Similarly, a Home Equity Line of Credit (HELOC) is a loan in which the lender agrees to lend a maximum amount of money over an agreed time, allowing borrowers to access funds as needed. This home loan can be used when purchasing a second home using the equity in the primary residence. The interest rates can be negotiated depending on your creditworthiness but are likely higher than conventional loans.

Private Lender

Private money lenders come from a source you know that may be willing to invest in the vacation rental with you. These could be family, friends, fellow investors, or other people you have a relationship with. These individuals lend their money to investors and usually do not require perfect credit.
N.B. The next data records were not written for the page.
DFT results

When Cu2O (Pn-3m) is calculated with DFT (PBE), the B_0 is 110 GPa. Experimentally, Cu2O (Pn-3m) has a bulk modulus of 110 GPa (cuprite, low-temperature limit). We ran PET-OMAD-S (machine-learned potential) on B12P6As3BiSb2 (Pm, monoclinic) and found that its B_0 is 136 GPa.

Computed values

According to HSE06, RhPtGe2 (Pmn21) (remark: doubtful: it includes the strain energy of another functional's geometry) has a formation energy of -0.7 eV per atom. At the vdW-DF-cx level, MoIr6Ga (P4/mmm) (remark: doubtful: it includes the strain energy of another functional's geometry) shows a formation energy of -0.3 eV per atom.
First-principles data

We ran r2SCAN+rVV10 on Hg4InAsSe4 (R3m) and found that its E$_{f}$ is -0.2 eV per atom. We ran r2SCAN on Co2Ni4B (C2/m) and found that its volume per atom is 10 Å^3/atom.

Simulation summary

## In4AlP3As2 in R3m
DFT (LDA) results
remark: without LO-TO splitting
maximum zone-center phonon frequency (no LO-TO splitting): 377 1/cm

## (1 1 0) Heusler Ni2MgSn surface, slab thickness = 8.6 Å
DFT-PBEsol results
work function Φ: 4.15 eV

Although interest rates may be higher than what a traditional lender would offer, private lenders can be more flexible regarding repayment schedules while providing quick access to capital.

401K Loans

You can borrow up to 50% (or $50,000) of your retirement savings without paying any taxes or penalties. Borrowers will pay interest on whatever amount they withdraw. Still, on the upside, that interest goes back into the 401k and not a mortgage lender.

Although this can be a great way to access funds quickly, it’s essential to consider the long-term impact of taking out a loan from your retirement savings.

What to Keep in Mind

Research your options and keep an open mind. Take some time to explore what financing would work best for you. Look at local lenders, big institutions, and online opportunities to see what might be the best fit for your future investment. Compare your loan options and understand what each one will mean for you regarding repayment schedules, interest rates, and other essential factors for running a short-term rental.

Financing takes time, but you’ll want to move fast once you source a good investment deal. If you use a conventional lender, 401k, or hard money source, get ready with a pre-approval. Having money at the ready gives you an advantage over other buyers. 

Finding Your Second Home Financing Options

Regardless of your financing route, assessing your risk tolerance and comparing different loan options is essential. Remember to factor rental income into the equation when calculating returns to ensure you make a sound investment decision. Think like a real estate investor to maximize your chances of a successful vacation rental business.


The opinions expressed in this article are for general informational purposes only and are not intended to provide specific advice or recommendations for any individual or on any specific security or investment product. The views reflected in the commentary are subject to change at any time without notice.